Since the Gaza conflict, antisemitism has flared worldwide, with numerous horrifying and violent acts right here on U.S. soil. In only one week during that period, the Anti-Defamation League identified 17,000 tweets which used variations of the phrase “Hitler was right.” That same month, a group waving a Palestinian flag assaulted diners seated outside a Los Angeles restaurant after asking if they were Jewish. Two days later, in New York, a gang of assailants punched, kicked and pepper-sprayed a young man wearing a skullcap. And a rabbi was stabbed in Boston on the steps of a Jewish school.

This might feel like a new phenomenon for the U.S. streets, but U.S. college campuses have long played host to some of the most pervasive antisemitism. Unfortunately, university administrators are often reluctant to address antisemitism explicitly. At Rutgers, the chancellor responded to the egging of a Jewish fraternity house with a tepid statement opposing antisemitism along with other forms of prejudice. When pro-Palestinian activists complained, the chancellor apologized and removed the statement from the university’s website.

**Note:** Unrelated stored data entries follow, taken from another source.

Learned estimates of DFT results for materials that may not exist (not simulated directly)

At the ML-r²SCAN level, Y2Ge3CuAl4 (P-4m2) shows an interband ε2 (2 eV) of 25.

According to ML-r²SCAN, Ca4Zn7Al6 (Im-3m) has an interband ε2 (2 eV) of 26.

At the ML-r²SCAN level, Hf3Zr3SiSb2 (P-62m) shows an interband ε2 (2 eV) of 27.

At the ML-r²SCAN level, Mg2Mn4Bi3O (I4/mmm) shows an interband ε2 (2 eV) of 19.

According to ML-r²SCAN, Ta2Ir3Si2 (R-3m) has an interband ε2 (2 eV) of 18.

At the ML-r²SCAN level, NaLi7Y16C8 (R-3m) shows an interband ε2 (2 eV) of 9.

At the ML-r²SCAN level, EuTiCo6 (P4/mmm) shows an interband ε2 (2 eV) of 27.

At the ML-r²SCAN level, La5Co2Ga (Immm) shows an interband ε2 (2 eV) of 23.

According to ML-r²SCAN, Sm2Ir4Os3Ru (P-1) has an interband ε2 (2 eV) of 33.

At the ML-r²SCAN level, Sr5Zr2In2Ag5Sb2 (P3) shows an interband ε2 (2 eV) of 14.

At the ML-r²SCAN level, Zr4OC2As (P-6m2) shows an interband ε2 (2 eV) of 14.

According to ML-r²SCAN, LaPt2Al (Pnma) has an interband ε2 (2 eV) of 20.

According to ML-r²SCAN, CuCrAu4 (F-43m) has an interband ε2 (2 eV) of 16.

At the ML-r²SCAN level, La2TiBPd6 (Immm) shows an interband ε2 (2 eV) of 18.

At the ML-r²SCAN level, Ba2Cu6Rh (Fm-3m) shows an interband ε2 (2 eV) of 16.

At the ML-r²SCAN level, La37MnAl22Ir17 (P4mm) shows an interband ε2 (2 eV) of 21.

At the ML-r²SCAN level, CaNi5In7 (Imm2) shows an interband ε2 (2 eV) of 17.

According to ML-r²SCAN, Ca3Fe4Zn2 (P-3) has an interband ε2 (2 eV) of 14.

At the ML-r²SCAN level, CoPd (Cmmm) shows an interband ε2 (2 eV) of 22.

At the ML-r²SCAN level, Al2Ir6B (Fm-3m) shows an interband ε2 (2 eV) of 18.

At the ML-r²SCAN+rVV10 level, Ta2SiSe3S2 (R3m) shows an interband ε2 (2 eV) of 2.5.

According to ML-r²SCAN, Zr2HSn (P63/mmc) has an interband ε2 (2 eV) of 18.

According to ML-r²SCAN, La3Cu3Ga (R3m) has an interband ε2 (2 eV) of 19.

According to ML-r²SCAN, SrGe2Ag4Al (C2/c) has an interband ε2 (2 eV) of 19.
Output of a DFT surrogate (not first-principles results):

ML-r2SCAN run on In5Hf3N8 (R-3m), neutral N vacancy, N-rich finished: E_f = 0.88 eV
an ML model of the study of adsorption in HSE06+D4 (starting from r2SCAN's structures) run on MgZr2Ta (Cmmm, #65), (100) facet finished: H adsorption energy (HSE06+D4) = -1.13 eV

ThSbNSe<sub>2</sub> (102) [#129]; ML-DFT-r2SCAN; surface energy: 0.5 J/m2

Ga3Pd2 (space group C2/c, no. 15) | ML-DFT-r2SCAN | cohesive energy 3.80 eV/atom
Mg3Al2S6 (space group R-3m, no. 166) | ML-r2SCAN+rVV10 | cohesive energy 4.28 eV/atom
YRuGaV3 (space group Cmce, no. 64) | ML-r2SCAN+rVV10 | cohesive energy 5.12 eV/atom
Ba5PaGe2Au (space group C2, no. 5) | ML-DFT-r2SCAN | cohesive energy 3.61 eV/atom
Bi12WMo3Te2O36 (space group P1, no. 1) | ML-DFT-r2SCAN | cohesive energy 4.51 eV/atom
Ti4Cu6Au3Se3 (space group Immm, no. 71) | ML-DFT-r2SCAN | cohesive energy 4.17 eV/atom
Y7FeCo5Sb2C3 (space group Pnma, no. 62) | ML-DFT-r2SCAN | cohesive energy 5.24 eV/atom
Y3NiSe4 (space group I-42d) | ML-DFT-r2SCAN | cohesive energy 5.12 eV/atom
KMgAlIn14C6N8 (space group P3, no. 143) | ML-DFT-r2SCAN | cohesive energy 4.13 eV/atom
PrZn5 (space group P6/mmm) | ML-DFT-r2SCAN | cohesive energy 2.28 eV/atom
Cs2(BrS2)(BrS3) (space group Ima2, no. 46) | ML-DFT-r2SCAN | cohesive energy 2.72 eV/atom
Hf2CdAsTe (space group P-6m2) | ML-r2SCAN+rVV10 | cohesive energy 4.72 eV/atom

formula; space group; case; method; surface energy [J/m²]
Ga5S8; F-43m; (311) surface; ML-r2SCAN+rVV10; 0.27
monoclinic La1 Na1 P4 Si1 Sn1 (010) surface; #7; -; ML-DFT-r2SCAN; 0.55
monoclinic Ag1 Ca1 Rh1 Y1 (110) surface; #8; -; ML-DFT-r2SCAN; 0.92
Ba3Co2Ni4P6; Immm; (010) surface; ML-DFT-r2SCAN; 0.73
hexagonal Gd5 Sn3 (11-22) surface; #193; -; ML-r2SCAN+rVV10; 1.16
cubic Mg2 N1 Y4 (111) surface; #227; -; ML-DFT-r2SCAN; 1.06
orthorhombic Ba6 Bi1 S4 Sb16 Se3 (110) surface; #42; -; ML-r2SCAN+rVV10; 0.45
monoclinic Cl4 Cu1 V2 (201) surface; #6; -; ML-DFT-r2SCAN; 0.22
LiZnSb; F-43m; (111) surface; ML-r2SCAN+rVV10; 0.63
hexagonal B2 Sn5 V6 (11-21) surface; #189; -; ML-DFT-r2SCAN; 1.36
triclinic Br1 O47 Re1 Ru11 (011) surface; #1; -; ML-DFT-r2SCAN; 0.05
Li12Mo6O23S; P1; (10-1) surface; ML-DFT-r2SCAN; 0.39
cubic Mn1 Sb1 Tc2 (210) surface; #225; -; ML-r2SCAN+rVV10; 2.15
Ga2Si2O7; C2/c; (110) surface; ML-DFT-r2SCAN; 0.98
monoclinic Hf1 N2 Zn1 (010) surface; #8; -; ML-r2SCAN+rVV10; 2.07
hexagonal Be3 Mg1 O4 (10-10) surface; #190; -; ML-DFT-r2SCAN; 1.29
orthorhombic Pd4 Sc1 Zn1 (010) surface; #31; -; ML-r2SCAN+rVV10; 1.84
orthorhombic As1 Na1 Zn1 (010) surface; #61; -; ML-DFT-r2SCAN; 0.54
hexagonal B1 Pd1 Rh3 (0001) surface; #174; -; ML-r2SCAN+rVV10; 2.20
monoclinic B1 Hf4 N2 (001) surface; #12; -; ML-DFT-r2SCAN; 2.08
monoclinic Ca2 Ni1 O6 W1 (001) surface; #14; -; ML-r2SCAN+U; 1.35
monoclinic Nb7 Ni6 Pd12 Pt2 Ta9 (001) surface; #8; -; ML-DFT-r2SCAN; 2.14
monoclinic F4 Mo12 P7 Sb1 (10-1) surface; #10; -; ML-DFT-r2SCAN; 0.53
rhombohedral Ca2 Pt9 Sr1 (01-15) surface; #166; -; ML-DFT-r2SCAN; 1.50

| Compound | Symmetry | Case | Theory | Remark | Result |
|---|---|---|---|---|---|
| F12MnV2 | P-1 | (011) slab, from the bulk band edges | ML-HSE06 | - | ionization energy 9.71 eV |
| Cu2F8LiSi | P-1 | - | ML-r2SCAN | without LO-TO splitting | highest-frequency Γ mode without LO–TO splitting 751 cm^-1 |
| SrZn2As2(0001) deposited on TiO2(100) (P4_2/mnm) | - | - | ML-r2SCAN+rVV10 | this method failed a lab check | interface separation energy 0.47 J m⁻² |
| crystalline RuW/a-ZrO2 gate stack | - | - | ML-r2SCAN | a learned potential made the glass; this method failed a lab check | effective metal work function 4.14 eV |
| C8NbTi7 | Fm-3m | Nb_Ti + Ti_Nb antisite pair, charge: 0 | ML-r2SCAN | - | defect formation energy E_form of a closely spaced antisite pair 0.04 eV |
| O4PY | P-4m2 | (110) slab | ML-r2SCAN | - | ionization energy 7.33 eV |
| S4TeZr | I-4 | - | ML-HSE06 | - | predicted band-gap energy 1.62 eV |
| AlGaAs2(001)–Ni2P interface | - | - | ML-r2SCAN with HSE06 band edges | this method failed a lab check | n-type Schottky barrier 1.02 eV |
| P-62m TaN(11-20) on P4/nmm Ba2OTe(001) | - | - | ML-r2SCAN+rVV10 with HSE06 band edges | this method failed a lab check | n-type Schottky barrier 2.24 eV |
| amorphous AlSe (atomic ratio Al:Se = 30:70) | - | - | ML-r2SCAN+rVV10 | a learned potential made the glass | Young's modulus E 25.2 GPa |
| cubic CdS(111)A contacted by TaB(111) | - | - | ML-r2SCAN+rVV10 with HSE06 band edges | this method failed a lab check | n-type Schottky barrier 0.29 eV |
| K2Nb3F9 | C2/m | - | ML-r2SCAN+rVV10 | - | predicted band-gap energy 1.60 eV |
| InO5OsRbSn | C2/m | - | ML-HSE06 | - | predicted band-gap energy 1.55 eV |
| Ba5Si2N6 | P212121 | interstitial N | ML-HSE06 | further charges may be stable | (0/-1) level relative to the valence band maximum 1.55 eV |
| amorphous tin tungsten phosphorus oxide (W/(Sn+W+P) = 0.18, P/(Sn+W+P) = 0.17) | - | - | ML-r2SCAN+rVV10 | a learned potential made the glass | ρ 5.72 g/cm3 |
| Sc2Te3 | P2/m | - | ML-r2SCAN+rVV10 | - | bulk modulus K 39.1 GPa |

Task: estimate the ML-r²SCAN+rVV10 result for a neutral S vacancy in Cu4S5 (I-42m) (S-rich).
Answer: defect formation energy 0.72 eV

ML-r²SCAN+rVV10 gives amorphous Ga6Te39S55 (remark: a learned potential made the glass) an E-modulus of 17.6 GPa.
ML-r²SCAN+rVV10 with HSE06 band edges predicts that Ta(110) on Ga2O3(11−20) (corundum structure) has a Schottky barrier height for electrons of 0.28 eV.
ML-r2SCAN predicts that CrCu6GaMn4V6 (P4/mmm) has a G of 65 GPa.
ML-r2SCAN gives MnO4Pt3 (Pm-3n) a predicted bandgap energy of 0.00 eV.
ML-r²SCAN+rVV10, quasi-harmonic to first order gives HgIn3 (P6_3/mmc) a direction-averaged linear expansion coefficient αL(300 K) computed with the r2SCAN functional of 24.3 ppm/°C.
ML-r2SCAN predicts that cesium tetrahydroborate (P4_2/nmc) has an average electron effective mass of 0.74 mₑ.
ML-HSE06 predicts that amorphous Sr0.63Si0.3La0.07O0.798N0.358 (remark: a learned potential made the glass) has a predicted Eg including tail states of 2.99 eV.
ML-r2SCAN predicts that AuFeLa4 (C2/m) has a free-carrier plasma frequency of 2.54 eV.
ML-r2SCAN gives CoKNp2S4 (Cmcm) a predicted bandgap energy of 0.00 eV.
ML-HSE06 + spin-orbit coupling predicts that the ZnTe0.5S0.5/Al0.875Ga0.125As0.9375P0.0625 interface (substrate: InP(001)) (remark: this method failed a lab check) has a VBO (ZnS0.5Te0.5 − Al0.875Ga0.125As0.9375P0.0625) of -0.13 eV.
ML-r2SCAN gives a (110)-oriented surface of Mg5Zn2 (Ibam) a vacuum work function of 3.78 eV.
ML-r²SCAN+rVV10 gives the (001) surface of Mn3Ni3PtRhSe16 (Amm2) a vacuum work function of 5.49 eV.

| Crystal | Symmetry | System | Functional | Remark | Result |
|---|---|---|---|---|---|
| BiSb3O9 | P2_1/m | Pr(Bi) defect | ML-r2SCAN with HSE06 band edges | further charges may be stable; 4f levels left out | E(0/-) - E_VBM 3.63 eV |
| Pt3Te4 contact to germanium(111) | - | - | ML-r2SCAN with HSE06 band edges | this method failed a lab check | Schottky barrier Φ_n 0.71 eV |
| potassium bromide (001) (rock salt type)/nickel(111) interface | - | - | ML-r2SCAN+rVV10 with HSE06 band edges | - | Schottky barrier Φ_n 2.15 eV |
| Ir3Al | Pmmm | - | ML-DFT (r2SCAN) | - | bulk modulus B_0 301 GPa |
| a-Si27.5Ca9.2Zr5O26.8N31.5 | - | - | ML-r2SCAN+rVV10 | a learned potential made the glass | material density 3.22 g/cc |
| YScS3 | Ibca | interstitial H | an ML model of the study of a defect (r2SCAN, against HSE06's band edges, with one trapped carrier's self-interaction removed) | further charges may be stable | ΔH_f of the defect at E_F = E_VBM + E_g/2 in its most favorable growth limit 1.05 eV |
| V solute in Ni at 900 K | - | - | ML-DFT (r2SCAN) | - | intergranular segregation free energy -0.18 eV |
| ScSrRbBr6 | I4/mmm | - | ML-hybrid DFT (HSE06) | - | estimated electronic band gap 4.39 eV |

1. crystalline YZrN2 on amorphous ZrO2: ML-DFT-r2SCAN (remark: a learned potential made the glass) unrelaxed work of separation 2.64 J/m²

Learned estimates of DFT results for possibly hypothetical materials (not first-principles results):

1. NbC(100)–monolayer MoSi2N4 interface: ML-r2SCAN+rVV10 with HSE06 band edges (remark: this method failed a lab check) electron barrier 0.05 eV
2. triclinic Rb2InSb7 [No. 2], (20-3) slab: ML-r2SCAN+rVV10 ionization potential 3.94 eV
3. BaSnN2 [Pna21], Er on Ba's site: ML-hybrid DFT (HSE06) (remark: further charges may be stable; 4f levels left out) transition level above valence band (+1/0) 2.25 eV
4. orthorhombic BaGe2: ML-DD-RSH-CAM with spin-orbit coupling estimated band gap 0.98 eV
5. Sr2Y6Ag [Cmmm]: ML-DFT (r2SCAN) estimated band gap 0.00 eV
6. SrAu2Ge [Pmmn]: ML-DFT (r2SCAN) estimated band gap 0.00 eV
7. K4BN2Cl [P31m]: ML-r2SCANh static permittivity 6.42
8. rhombohedral AlNi4Ag2Sn7 [No. 160], (11-20) slab: ML-DFT (r2SCAN) work function 4.48 eV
Learned estimates of DFT results for known or invented materials

According to ML-r2SCAN+rVV10, amorphous Ta12In4Sb21Se63 (remark: a learned potential made the glass) has a ΔE_form of -0.45 eV/atom.

According to ML-r2SCAN+rVV10, amorphous (SiO2)0.953(Nb2O5)0.047 (remark: a learned potential made the glass) has a ΔE_form of -2.96 eV/atom.

According to ML-r2SCAN+rVV10, amorphous (SnO2)0.599(ZnO)0.332(Ga2O3)0.07 (remark: a learned potential made the glass) has a ΔE_form of -1.74 eV/atom.

At the ML-r2SCAN+rVV10 level, non-crystalline SiO$_{2}$-Y$_{2}$O$_{3}$-ZrO$_{2}$ (molar ratio 85.7:5.8:8.5) (remark: a learned potential made the glass) shows a ΔE_form of -3.10 eV/atom.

Estimates from a network trained on simulations for possibly hypothetical materials (not calculations).

According to ML-r²SCAN, TiNpNaO6 (#163) has an ω_max of 754 cm^-1. According to ML-r²SCAN, Cu2BeGeS4 (Pmn21) has an ω_max of 559 cm^-1. According to ML-r2SCAN+U, SmMnTe2O6Cl (#2) has an ω_max of 793 cm^-1. According to ML-r²SCAN, Ra2Li3CaB7O15 (R-3) has an ω_max of 1490 cm^-1. At the ML-r2SCAN+U level, LiMnV4O12 (C2/c) shows an ω_max of 1052 cm^-1. According to ML-r²SCAN, Bi2Ge3S6 (#12) has an ω_max of 303 cm^-1. According to ML-r²SCAN, CuClF4 (#2) has an ω_max of 692 cm^-1. At the ML-r²SCAN level, Al9ZnSc2 (#123) shows an ω_max of 359 cm^-1.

According to ML-DFT-r2SCAN, antimony telluride iodide (SbTeI) (#62) (at a temperature of 300 K) has a median speed (heat carriers) of 1.19 km/s.
According to ML-DFT-r2SCAN, GaH6Zn2 (#148) has a Young's modulus of 20 GPa.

A fitted model's guesses.

Pd1 Pt5 Sc6 [Cmmm, no. 65] by ML-r2SCAN → interband ε2 (1.5 eV) 8.2
Ir1 Mg1 Sn4 [I4/mcm, no. 140] by ML-r2SCAN → interband ε2 (1.5 eV) 31.8
B2 Co1 Fe4 Pt1 [I4/mcm, no. 140] by ML-r2SCAN → interband ε2 (1.5 eV) 26.3
Co7 La1 Mn3 Mo1 Si2 [R3m, no. 160] by ML-r2SCAN → interband ε2 (1.5 eV) 27.3
Au2 Ba8 Cr3 Cu2 Na4 [R3m, no. 160] by ML-r2SCAN → interband ε2 (1.5 eV) 15.6
Mg1 Ni1 Rh1 [Imma, no. 74] by ML-r2SCAN → interband ε2 (1.5 eV) 29.8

The problem has spread beyond the campus. Recently, the Society of Children’s Book Writers and Illustrators (SCBWI) published a condemnation of antisemitism: “The SCBWI unequivocally recognizes that the world’s 14.7 million Jewish people (less than 0.018% of the population) have the right to life, safety, and freedom from scapegoating and fear.” That proved so controversial the society’s executive director apologized “to everyone in the Palestinian community” for the statement. The society’s diversity chief, a black Jewish woman, had to resign, but not before delivering her own apology.

This is madness. When bigotry is public, the consequences must be public — and unapologetic. By remaining silent, Johns Hopkins University allows a hostile environment to fester. Worse, it fails to ensure that such conduct does not recur. For institutions to turn the corner, they must exercise prompt and effective leadership. This means condemning antisemitism and every form of bigotry. Leaders might take a lesson from President Biden, for example, who has boldly excoriated the rise of antisemitism, saying, “These attacks are despicable, unconscionable, un-American, and they must stop.” As students return to campuses across the country this fall, Daniel and all leaders must also be bold and specific in condemning antisemitism and taking public steps to prevent its recurrence.

Though it may be too late for Daniels to be prompt, it is not too late to be effective. Daniels is now gathering comments on a set of draft recommendations that will lay the foundation for the university’s next “road map” on diversity and inclusion. At a minimum, the road map should explicitly address antisemitism, providing definitions, standards, and policies.